But above all, unity among the major farmers’ organisations proved key in making an agitation of this scale and duration possible.

The whittling-down of state support for peasant agriculture in India under neoliberalism has resulted in more than 400,000 farmers taking their own lives since 1995. Protests against the policies that led to this catastrophe have intensified in the past few years: the communist-led All India Kisan Sabha (AIKS; All India Peasant Union), for instance, raised the slogan ‘No to suicide; Unite to fight’ and worked to build an ‘issue-based unity’ among farmers’ organisations focused on combatting the neoliberal assault. It played a major role in the formation of the All India Kisan Sangharsh Coordination Committee (AIKSCC; All India Farmers’ Struggle Coordination Committee), a coalition of more than two hundred farmers’ organisations, after six farmers were killed in in police firing at Mandsaur in the BJP-ruled state of Madhya Pradesh in 2017.
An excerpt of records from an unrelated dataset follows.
Compound, Space group, Case, Theory, Calculated energy gap [eV], experiment
CaMgSbCl, R-3m, -, HSE06+D3, 2.1, -
InGa5Sb6, R3, -, DFT-LDA, 0.0, -
TaVSiC3, P3m1, -, PBEsol+DMFT, 0.0, -
LiCa2AgBr6, R3, "+4.5% uniaxial strain along [1-100], other dimensions held", sX-LDA, 4.3, -
ZrAuCuAl, F-43m, on the lattice of ZrNiCuAl, HISS, 0.0, -
Ba2Pt2ZnCd, C2/m, -, r²SCAN+SOC, 0.0, -
CdHgZn2S4, R3m, -, B1WC, 1.6, -
AgInCl3Br, P1, -, evGW0@r²SCAN, 5.1, -
ScIn2YN4, R3m, -, DD-RSH-CAM, 2.4, -
Ta3Se2, I4/mmm, -, HSE06 hybrid DFT, 0.0, -
GaBNSb, P3m1, -, HISS, 0.0, -
BaMg2Bi2O8, R-3, -, r2SCAN meta-GGA, 1.3, -
SnPb3STeSe2, Pmm2, +1% uniaxial strain along [100], AM05, 0.2, -
LaScTa2O8, C2, "-3% biaxial strain in the (100) plane, other dimensions held", GW (G0W0 from HSE06), 6.0, -
RbPN2, Fd-3m, -, HSE06 hybrid DFT, 4.4, -
Sr3SbBr3, Pm-3m, -, HSE06 hybrid DFT, 2.3, -
SrSnS3, Pnma, on the lattice of CaSnS3, HSE06 hybrid DFT, 1.7, -
α-Si3N4, -, +2.25% shear strain between [0001] and [11-20], GW (G0W0 from r²SCAN), 6.5, "unstrained Si3N4 (P31c): optical gap = 5.6 eV (powder, diffuse reflectance edge)"
Ti2PtNiGe2, R3m, -1% uniaxial strain along [0001], TASK, 1.0, -
KLi2Bi, Pmmn, -, WC, 0.3, -
ordered In0.2Ga0.8P, R3m, -2% uniaxial strain along [0001], HSE06 hybrid DFT, 1.9, -
zinc-blende BeTe, -, -, PBEsol+SOC, 1.6, band gap = 2.7 eV (zincblende)
AgCu2PS4, Pmn21, +2.4% uniaxial strain along [010], DFT-LDA, 1.0, -
GaAl3As3Sb, P3m1, +2.4% biaxial strain in the (0001) plane, r2SCAN meta-GGA, 0.4, -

The AIKSCC, other organisations like the Kirti Kisan Union, and various factions of the Bharatiya Kisan Union (BKU) became the core of the SKM. Farmers’ organisations campaigned in villages to mobilise farmers and agricultural workers. The role of the BKU factions were particularly important in Punjab and Western Uttar Pradesh, while the AIKS played a major role in mobilising people in Rajasthan and Haryana, and in organising protests in most other states, including Maharashtra, Kerala, and West Bengal.
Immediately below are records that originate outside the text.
Calculated properties

Within HSE06, Rb2UOs3O12 (space group C2) is found to have a calculated E_g (direct) of 0.28 eV.
C6H18Cl2N18O4Zn (space group P3) was studied in HSE06, where its calculated E_g (direct) equals 5.88 eV and its calculated band-gap energy (incl. SOC) equals 5.86 eV.
Within r²SCAN+rVV10, Zn2In2Se5 (space group R3m) is found to have a calculated E_g (direct) of 0.15 eV.
CsCd2MnBr8 (space group P-1) was studied in HSE06, where its calculated E_g (direct) equals 0.99 eV.
TlSeO2F (space group P21/m) was studied in HSE06, where its calculated E_g (direct) equals 3.88 eV, its calculated band-gap energy (incl. SOC) equals 3.72 eV and its calculated minimum direct band gap with spin-orbit coupling equals 3.85 eV.
Within HSE06, Zn3(PO4)2 (space group P-1) is found to have a calculated E_g (direct) of 5.54 eV and a calculated band-gap energy (incl. SOC) of 5.28 eV.
Cs2BaBe2F8 (space group R-3m) was studied in HSE06, where its calculated E_g (direct) equals 9.49 eV and its calculated band-gap energy (incl. SOC) equals 9.44 eV.
Within HSE06, Li7H5O (space group Cmcm) is found to have a calculated E_g (direct) of 4.77 eV and a calculated band-gap energy (incl. SOC) of 4.67 eV.
RbLiN2H4S2O6 (space group P-1) was studied in HSE06, where its calculated E_g (direct) equals 7.26 eV and its calculated band-gap energy (incl. SOC) equals 7.21 eV.
LiLu(CN2)2 (space group Pbcn) was studied in HSE06, where its calculated E_g (direct) equals 4.95 eV and its calculated band-gap energy (incl. SOC) equals 4.89 eV.
Within HSE06, C15H14N2O (space group P-1) is found to have a calculated E_g (direct) of 4.88 eV and a calculated band-gap energy (incl. SOC) of 4.88 eV.
Ca4GeI4 (space group C2/m) was studied in HSE06, where its calculated E_g (direct) equals 1.20 eV, its calculated band-gap energy (incl. SOC) equals 1.10 eV and its calculated minimum direct band gap with spin-orbit coupling equals 1.20 eV.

AuAgC4N4 [P2/c] by hybrid DFT (HSE06) → calculated minimum direct band gap 4.024 eV
Co1 Ir1 La1 O6 [P312, No. 149] by GAM → net magnetic moment μ 0.33 Bohr magnetons per atom
Cs2 I3 Tl1 [Immm, No. 71] by DFT (PBEsol) → CBM effective mass 0.50 m₀
Re1 Se2 Te2 V1 [P-6m2, No. 187] by DFT (LDA) → net magnetic moment μ 0.12 Bohr magnetons per atom
Ge1 Sn1 [P2_1, No. 4] by SCAN → volume per atom 25.8 A^3/atom
Cd1 Ir1 Li2 [I4/mmm, No. 139] by DFT (r2SCAN) → ρ_calc 9.042 g/cm³, lattice parameter a 3.940 Å, average distance from the Cd site to its 12 nearest neighbors 2.746 Å
Al2 As3 Ga1 [P3m1, No. 156], +2.4% (0001) biaxial strain by hybrid DFT (HSE06) → calculated VBM–CBM gap 1.59 eV
Nb1 Ni2 Si1 [Fm-3m, No. 225] by SevenNet-0 (machine-learned potential) (remark: without LO-TO splitting) → highest-frequency Γ mode without LO–TO splitting 249 1/cm
B4 Nb3 Ti1 [Pmm2, No. 25] by DFT (PBEsol) (remark: without LO-TO splitting) → highest-frequency Γ mode without LO–TO splitting 673 1/cm
HgZn3S4 [P3m1], +2% biaxial strain in the (0001) plane, other dimensions held by DFT (r2SCAN) (remark: without LO-TO splitting) → highest-frequency Γ mode without LO–TO splitting 324 1/cm
WRu6Ti5 [Cmmm], on the lattice of WRu6Al5 by optB86b-vdW → calculated VBM–CBM gap 0.00 eV
Ge1 Ni6 Ti1 [P4/mmm, No. 123] by DFT (PBEsol) → lowest optical-branch frequency at the BZ center (negative for an imaginary mode) 149.0 1/cm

Simulation summary

CF adsorbed on Cl-terminated Si(100)-(2×1) with one Cl per dimer atom, coverage 0.85 per nm², reacted: its C on 2 Si, inserted into a surface bond, and in the surface 1 Si-Si bond opened by r2SCAN+rVV10 (remark: not checked against measurements; other products may be lower) → reactive adsorption energy E_ads vs. gas-phase adsorbate (more negative = stronger binding) -3.32 eV
hexafluorobutadiene adsorbed on dried amorphous SiO2, with strained, exposed Si and 1.4 free OH per nm², coverage 0.69 per nm², reacted: 1 of its C on 1 O, 1 of its C on 1 Si, inserted into a surface bond, and in the surface 1 Si-O bond opened by RPBE-D3//r2SCAN+rVV10 (remark: the same calculation in r2SCAN+rVV10 missed its lab check; one small patch, and a learned potential made the glass; the surface is metastable, as it has a lower form; other products may be lower) → reactive adsorption energy E_ads vs. gas-phase adsorbate (more negative = stronger binding) -1.52 eV
NH2 adsorbed on amorphous HfO2 with 6.7 OH per nm², coverage 0.84 per nm², reacted: NH3 (with H from the surface, on Hf) by rev-vdW-DF2//r2SCAN+rVV10 (remark: not checked against measurements; one small patch, and a learned potential made the glass; other products may be lower) → reactive adsorption energy E_ads vs. gas-phase adsorbate (more negative = stronger binding) -1.25 eV
Br2 adsorbed on Ir(111), with a quarter layer of O in fcc hollows (2×2), coverage 0.98 per nm², reacted: split into 2 × Br (on Ir), 1 Br-Br bond opened by RPBE (remark: not checked against measurements; other products may be lower) → reactive adsorption energy E_ads vs. gas-phase adsorbate (more negative = stronger binding) -1.90 eV
CF3COOH adsorbed on Ru(0001) bearing a monolayer H overlayer in fcc hollows, coverage 0.99 per nm², reacted: C2H2O2F3 (with H from the surface, on Ru) by r2SCAN+rVV10 (remark: not checked against measurements; other products may be lower) → reactive adsorption energy E_ads vs. gas-phase adsorbate (more negative = stronger binding) -0.58 eV
acetic acid adsorbed on hydroxylated wurtzite ZnO(0001), with 5.6 bridging OH per nm², coverage 0.92 per nm², reacted: split into C2H3O2 (on Zn) and H (on O), 1 O-H bond opened by HSE06-D3//r2SCAN+rVV10 (remark: not checked against measurements; the slab has an unscreened polarization field; other products may be lower) → reactive adsorption energy E_ads vs. gas-phase adsorbate (more negative = stronger binding) -2.22 eV
trisilylamine adsorbed on bare Si0.5Ge0.5(100), with buckled dimers (p(2×2)), coverage 0.82 per nm², reacted: split into SiH3 (on Ge) and Si2NH6 (on Si), 1 Si-N bond opened by HSE06-D3//r2SCAN+rVV10 (remark: the same calculation in r2SCAN+rVV10 missed its lab check; one random arrangement of the alloy; other products may be lower) → reactive adsorption energy E_ads vs. gas-phase adsorbate (more negative = stronger binding) -2.35 eV
F2 adsorbed on Ge(100)-(2×1), with one Cl on each dimer atom, coverage 0.78 per nm², reacted: split into 2 × F (on Ge), 1 F-F bond opened by HSE06-D3//r2SCAN+rVV10 (remark: not checked against measurements; other products may be lower) → reactive adsorption energy E_ads vs. gas-phase adsorbate (more negative = stronger binding) -6.23 eV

Computed values

We ran DFT-HSE06 on the neutral V_Hf defect (site 2 of 2) in tetragonal ScHf3Ir12 intermetallic (P4/mmm, no. 123) (32-atom cell, chemical potentials of the pure elements) (remark: doubtful: it includes the strain energy of another functional's geometry) and found that its E_form is 6.9 eV.
When the neutral C_i defect in orthorhombic Cu2Zn3 intermetallic (Fdd2, no. 43) (supercell of 30 atoms, under zinc-rich conditions) is calculated with MACE-MPA-0 (machine-learned potential), the E_form is 2.8 eV.
When the neutral C_Si defect in Ti2CSi MAX phase (32-atom cell, chemical potentials of the pure elements) is calculated with DFT-HSE06 (remark: doubtful: it includes the strain energy of another functional's geometry), the E_form is 3.1 eV.
We ran vdW-DF2 on the neutral V_Nb defect in monoclinic potassium aluminum niobium oxide KAl2NbO6 (C2/c, no. 15) (40-atom cell, chemical potentials of the pure elements) (remark: doubtful: it includes the strain energy of another functional's geometry) and found that its E_form is 14.9 eV.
Task: estimate the PBEsol result for CuPdN2 (I-42d).
Answer: density of states within about 0.2 eV of the Fermi level 0.672 states/eV per atom

Task: estimate the HSE06 result for Rb2SiAsP (Ima2) (same cell size and shape as K2SiAsP).
Answer: calculated band gap 1.89 eV

Task: estimate the PET-OMAD-S (machine-learned potential) result for Ta4Al3 (I4/mmm).
Answer: volume 17.0 Å³/atom

Q: What does TM give for In4Bi (Cmce) (remark: doubtful: it includes the strain energy of another functional's geometry)?
A: The energy of formation is 0.09 eV/atom.

Q: What does SevenNet-l3i5 (machine-learned potential) give for Ca3AlO4F (I4/mcm)?
A: The elastic constant C44 is 57.80 GPa, the Poisson's ratio (Hill average) is 0.260, the longitudinal speed of sound in a polycrystal is 7.270 km/s, the transverse speed of sound in a polycrystal is 4.141 km/s and the elastic Debye temperature is 590.1 K.

Q: What does PET-OMAD-S (machine-learned potential) give for AgIn2F7 (R-3m)?
A: The volume is 13.3 Å³/atom.

Q: What does PET-OMat-S (machine-learned potential) give for CsKReBr6 (F-43m) (remark: not the ground state)?
A: The energy of formation is -1.16 eV/atom.

Task: estimate the SG4 result for A15 Nb3Ge.
Answer: volume 16.6 Å³/atom
When Nb3Ge (Pm-3n) is measured, the volume is 17.25 Å³/atom (diffraction).

Task: estimate the MACE-MPA-0 (machine-learned potential) result for Fe2Si (P-3m1) (+1% biaxial strain in the (0001) plane).
Answer: energy relative to the unstrained cell 3.096 meV/atom and mean in-plane stress, positive in tension 4.421 GPa

Q: What does PET-OMat-S (machine-learned potential) give for Co6PtNi (C2/m) ([100] axis strained uniaxially by -2.4%)?
A: The energy relative to the unstrained cell is 4.148 meV/atom and the uniaxial stress, positive in tension is -4.770 GPa.

Q: What does r2SCAN+D3(BJ) give for SbGaSeTe2 (R3m) (at p = 1 GPa)?
A: The change in volume is -3.087 %.

Q: What does HSE06 give for Bi4Sb3Se (Pm) (same cell size and shape as Bi4As3Se)?
A: The density of states within about 0.2 eV of the Fermi level is 0.363 states/eV per atom.

Q: What does WC give for Mg3LiHg2 (P4/mmm)?
A: The energy of formation is -0.31 eV/atom.

Task: estimate the PET-OMat-S (machine-learned potential) result for CoNiCuAl2 (P3m1) (remark: without LO-TO splitting).
Answer: top optical phonon 392 cm-1

Q: What does PET-OMat-S (machine-learned potential) give for TlBiCl6 (R-3m)?
A: The energy of formation is -0.83 eV/atom.

Task: estimate the N12 result for NiGeO3 (R32) (R32 order with 88% unlike pairs) (remark: not the ground state).
Answer: calculated band gap 0.60 eV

Calculated properties

ordered Mg₀.₈Zn₀.₂O in R3̄m
functional: rigid-ion Morse (force field)
GH: 103.0 GPa
Young's modulus E in the Hill approximation: 257.8 GPa
C11: 312.4 GPa
C12: 104.8 GPa
C13: 100.0 GPa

The agitation was also supported by the Joint Platform of Central Trade Unions in India. The march to Delhi on 26 November 2020 itself coincided with a general strike, and the calls by farmers’ organisations for three country-wide shutdowns—on 8 December 2020, 26 March 2021, and 27 September 2021—were backed by workers’ trade unions.
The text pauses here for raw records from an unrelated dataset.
DFT results

## scandium fluoride (ScF3) (No. 221), substitutional Ti impurity at the Sc site (Ti_Sc)
r2SCAN with HSE06 band edges results
E(0/1+) - E_VBM: 5.61 eV
E_CBM - E(0/1+): 3.19 eV
E(1-/0) - E_VBM: 7.68 eV
E_CBM - E(1-/0): 1.12 eV

## Si-I, Sb–H defect pair (Sb_Si–H_i)
HSE06 results
E(0/2+) - E_VBM: 0.06 eV
E_CBM - E(0/2+): 1.09 eV

## K2LiInAs2 (Cmce), K vacancy, site 8e at 0.25 0.18 0.25
r2SCAN+rVV10 with HSE06 band edges results
E(1-/0) - E_VBM: 0.07 eV
E_CBM - E(1-/0): 1.35 eV

## BaSO4 (Pnma), K on Ba's site
DD-RSH-CAM results
remark: further charges may be stable
E(1-/0) - E_VBM: 2.19 eV
E_CBM - E(1-/0): 8.47 eV

## gallium aluminum phosphide (GaAlP2) (No. 115), substitutional Mg impurity at the Ga site (Mg_Ga)
DD-RSH-CAM results
E(1-/0) - E_VBM: 0.06 eV
E_CBM - E(1-/0): 2.34 eV

## Tl3BS3 (No. 11), Tl on the S site (Tl_S), site 2e at 0.33 0.25 0.57
HSE06 results
remark: further charges may be stable
E(1+/3+) - E_VBM: 1.09 eV
E_CBM - E(1+/3+): 0.67 eV
E(1-/1+) - E_VBM: 1.58 eV
E_CBM - E(1-/1+): 0.18 eV

## monoclinic ZrO2, Ga–Mg defect pair (Ga_Zr–Mg_Zr)
r²SCAN results
remark: the host may rearrange around Ga_Zr–Mg_Zr(0); the host may rearrange around Ga_Zr–Mg_Zr(-1)
E(1-/0) - E_VBM: 0.27 eV

## calcium lanthanum silver telluride (CaLaAgTe3) (No. 11), substitutional Sr impurity at the Ag site (Sr_Ag)
r2SCAN+rVV10 with HSE06 band edges results
E(0/1+) - E_VBM: 1.23 eV
E_CBM - E(0/1+): 0.02 eV

## cadmium zinc telluride (CdZnTe2) (No. 8), substitutional Al impurity at the Zn site (Al_Zn), site 2a at 0.75 0 0.42
HSE06 results
E(0/1+) - E_VBM: 1.82 eV
E_CBM - E(0/1+): 0.02 eV

## Ca2VO4Cl (No. 57), substitutional Si impurity at the vanadium site (Si_V)
r2SCAN with HSE06 band edges results
remark: further charges may be stable
E(1-/0) - E_VBM: 1.63 eV
E_CBM - E(1-/0): 3.30 eV

## Mg6SnO8 (Fm-3m), O vacancy, site 24e at 0.24 0 0
r2SCAN with HSE06 band edges results
remark: further charges may be stable; The perfect crystal gains by a distortion that a defect or a carrier set off in another calculation, so it is probably unstable at 0 K, and these numbers are for the undistorted form
E(1+/2+) - E_VBM: 2.19 eV
E_CBM - E(1+/2+): 3.38 eV
E(0/1+) - E_VBM: 2.84 eV
E_CBM - E(0/1+): 2.73 eV

## C4H4CaO6 (C2/c), C vacancy, site 8f at 0.17 0.19 0.78
r2SCAN+rVV10 with HSE06 band edges results
remark: further charges may be stable
E(0/2+) - E_VBM: 1.44 eV
E_CBM - E(0/2+): 4.87 eV

## bulk Janus 2H-MoSeS, native Se interstitial (Se_i)
HSE06 results
E(2-/0) - E_VBM: 1.33 eV
E_CBM - E(2-/0): 0.03 eV

## AcSF (No. 129), substitutional Cl impurity at the S site (Cl_S)
HSE06 results
E(0/1+) - E_VBM: 2.89 eV
E_CBM - E(0/1+): 0.02 eV

## MgSiO3 perovskite, interstitial H atom (H_i)
DD-RSH-CAM results
E(1-/1+) - E_VBM: 7.36 eV
E_CBM - E(1-/1+): 2.52 eV

## bismuth indium sulfide (BiInS3) (No. 62), vacancy on the S sublattice (V_S), site 4c at 0.5 0.25 0.12
DD-RSH-CAM results
remark: further charges may be stable
E(0/2+) - E_VBM: 1.98 eV
E_CBM - E(0/2+): 0.30 eV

Importantly, the class-based mobilisation has contributed to healing fractured bonds between Hindus and Muslims in regions like Muzaffarnagar in Western Uttar Pradesh, which was ravaged by riots in 2013. Large numbers of women also participated in the agitation—many for the first time—including in regions where feudal culture rules the roost: they gave speeches, wrote and performed songs, and mobilised people. Thus the farmers’ agitation also proved an important step forward in the struggle to democratise society itself.

Battles Ahead

While the SKM has suspended the siege of Delhi, it has made clear that the farmers’ struggle is not over. It did not end the agitation immediately after the repeal of the three farm laws, instead waiting for the government to accept its other major demands as well. These included the withdrawal of about 48,000 cases filed against protesting farmers in the past twelve months, and the provision of compensation to the kin of farmers who died at the protests—both of which the government has conceded.

The toughest pending demand—one which the farmers’ organisations consider especially important—is securing the MSP as a legal entitlement for all farmers. The government has agreed to set up a committee to discuss the issue, and the SKM has said that the struggle for the enactment of a law for MSP will continue.

Perhaps most crucially, the farmers’ agitation has squarely identified the fascist Rashtriya Swayamsevak Sangh (RSS; the parent organisation of the BJP) and the big corporates profiting from neoliberal policies as the people’s enemies. Boycotts against the products and outlets of major corporate bodies Reliance and Adani, and struggle against the RSS’s politics of division and religious hatred, have both been integral elements of the agitation.

If these victories and the class-based unity forged during the agitation are taken forward, as farmers’ organisations and workers’ trade unions intend, there will be far-reaching ramifications for many of the battles facing India today—against privatisation, against anti-worker laws, against fuel price hikes, and against other neoliberal policies. India’s working people have been hit hard in the past three decades: this is a chance to break that cycle.